Is There a Libertarian Case for Bernie Sanders? Not That I've Seen
The Vermont socialist and ice-cream flavor is too far left on economic freedoms & not libertarian enough elsewhere.
By Nick Gillespie | Feb. 9, 2016
Over at The Daily Beast (disclosure: I'm a columnist there), Andrew Kirell struggles valiantly to make "the libertarian case for Bernie Sanders," going so far as to enlist some of the greatest minds of this and every other era and still coming up with bupkis.
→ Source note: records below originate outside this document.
With LDA, we obtain for a (110)-oriented surface of Ti2VSn intermetallic (#123) (film thickness 9.3 Å) a work function of 4.76 eV.

With PBEsol, we obtain for the (010) surface of Cd3HgO4 (Pmn21) (12.7 Å film) a surface energy of 0.65 J/m2.

With LDA, we obtain for a (11-20)-oriented surface of YAlCO (#186) (film thickness 8.6 Å) an ionization energy of 3.71 eV.

With SevenNet-0 (machine-learned potential), we obtain for the neutral indium vacancy (site 1 of 2) in scandium indium aluminum nitride ScIn2AlN4 (#10) (relative to the pure elements, supercell of 32 atoms) a defect formation energy of 0.66 eV.

With r²SCAN, we obtain for Zn3CdGe2Pb2As8 (C2) a computed band gap of 0.00 eV.

With PBEsol, we obtain for Sc5IrNi4 intermetallic (#123) a volume of 15.4 Å³/atom.

Calculations on a neutral antimony antisite on the platinum site (next to 11 Pt and 1 Sb) in platinum antimonide Pt8Sb (#139) (27-atom supercell) with r²SCAN yield a mean outward shift of the defect site's first shell of neighbours of 0.005 Å and a largest shift of a host atom of 0.156 Å.

Calculations on a (010)-oriented surface of palladium telluride Pd3Te2 (#72) (film thickness 16.4 Å) with r²SCAN yield a surface energy of 0.40 J/m2.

The logic goes: With a Republican-controlled Congress—or one remotely close to its current makeup—President Sanders would have a tough time getting his most radical economic policies passed, leaving him to fight for the civil liberties causes that matter to liberals and libertarians alike: e.g., reforms to the criminal justice system, the ongoing drug war, and the government’s surveillance efforts.
In other words, backing a Sanders presidency would mean wagering that Sanders’ most left-wing economic policies wouldn’t come to fruition. And that he’d pull a conservative Congress to the left on civil liberties issues, with the help of cross-partisan allies like Sens. Rand Paul and Mike Lee.
The Cato Institute's David Boaz notes that we've already got a Democratic president and a Republican Congress and this stuff isn't happening.